“To cheers and sustained applause, the conference to negotiate a legally binding instrument to prohibit nuclear weapons completed its work today (…)”.[1]

A groundbreaking new nuclear weapon ban treaty was approved in New York on July 7, 2017. The Treaty on the Prohibition of Nuclear Weapons[2] is the first legally binding international agreement to prohibit all nuclear weapons.

In the negotiations for this pioneering treaty, of the 124 countries that participated in the final negotiations, 122 voted[3] in favor of the ban. Only the Netherlands voted against the treaty, and Singapore abstained. However, the negotiations were boycotted by several countries (the UN has 193 members), including countries that possess nuclear weapons and most of their military allies, such as all NATO countries – with the exception of the Netherlands. The treaty will open for signature on September 20, 2017, and enter into force 90 days after being ratified by the fiftieth country.

According to the terms of the new treaty, each “state party” will commit itself – among other obligations – never to “develop, test, produce, manufacture (…) nuclear weapons” or to “allow any stationing” of nuclear weapons in its territory.

To date, nuclear arms are the only weapons of mass destruction that have not been prohibited by definition. The Treaty on the Non-Proliferation of Nuclear Weapons[4] (NPT) that preceded the new treaty aims primarily to restrict the transfer of “any nuclear weapons whatsoever” to other countries. Interestingly, the NPT also includes a commitment to pursue negotiations on a treaty for complete disarmament (Article VI). However, this clause has so far had little effect.

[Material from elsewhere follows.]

Calculated properties

Compound; Case; Functional; Remark; Result
non-crystalline In–Ga–Zn oxide with [In]:[Ga]:[Zn] = 1:3:2; "O atom (bonded to 1 In, 1 Ga and 1 Zn; 2.53 Å from the defect) at interstitial H (charge -1; as H on metal; nearest metals Ga at 1.6 Å, Ga at 2.5 Å, Zn at 2.8 Å, Zn at 2.9 Å and Zn at 3.4 Å)"; HSE06 on r2SCAN geometries; "such values missed their lab check; a learned potential made the glass; usually not the lowest form at this charge; includes a lasting rearrangement of the glass"; quadrupole coupling C_Q of ¹⁷O 5.32 MHz
the gas-phase dissociation GeH3(OtBu)⁺ → GeH2(OtBu)⁺ + H; -; ωB97M-V//ωB97X-D3(BJ); not checked against measurements; dissociation energy at 0 K 1.36 eV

The proponents[5] of the new treaty argue that it “was designed to ensure that no state could evade the basic safeguards underpinning the NPT,” while the NPT “would remain the cornerstone of the global non-proliferation regime.” The explicit prohibition encapsulated in the new treaty is seen as an important step towards delegitimizing nuclear weapons. Critics are concerned that the treaty could weaken the NPT and may be “incompatible with the policy of nuclear deterrence.”[6]

This milestone means that financial institutions now face a situation in which nuclear weapons are suddenly prohibited by an international treaty. If financial institutions are already refraining from investing in or providing services to companies linked to internationally banned weapons, it is probable that new organizations (such as Airbus and Boeing[7]) will be placed on the list of undesirables.

Financial institutions, unfortunately, will most likely be confronted with challenges comparable to those they faced when dealing with the Convention on Cluster Munitions[8]. These include different perceptions of the ban in different markets, the complex question of which activities and products are within the scope of the treaty, as well as the inconsistent company lists provided by ESG data providers. Financial institutions must therefore carefully assess what the new treaty means to them.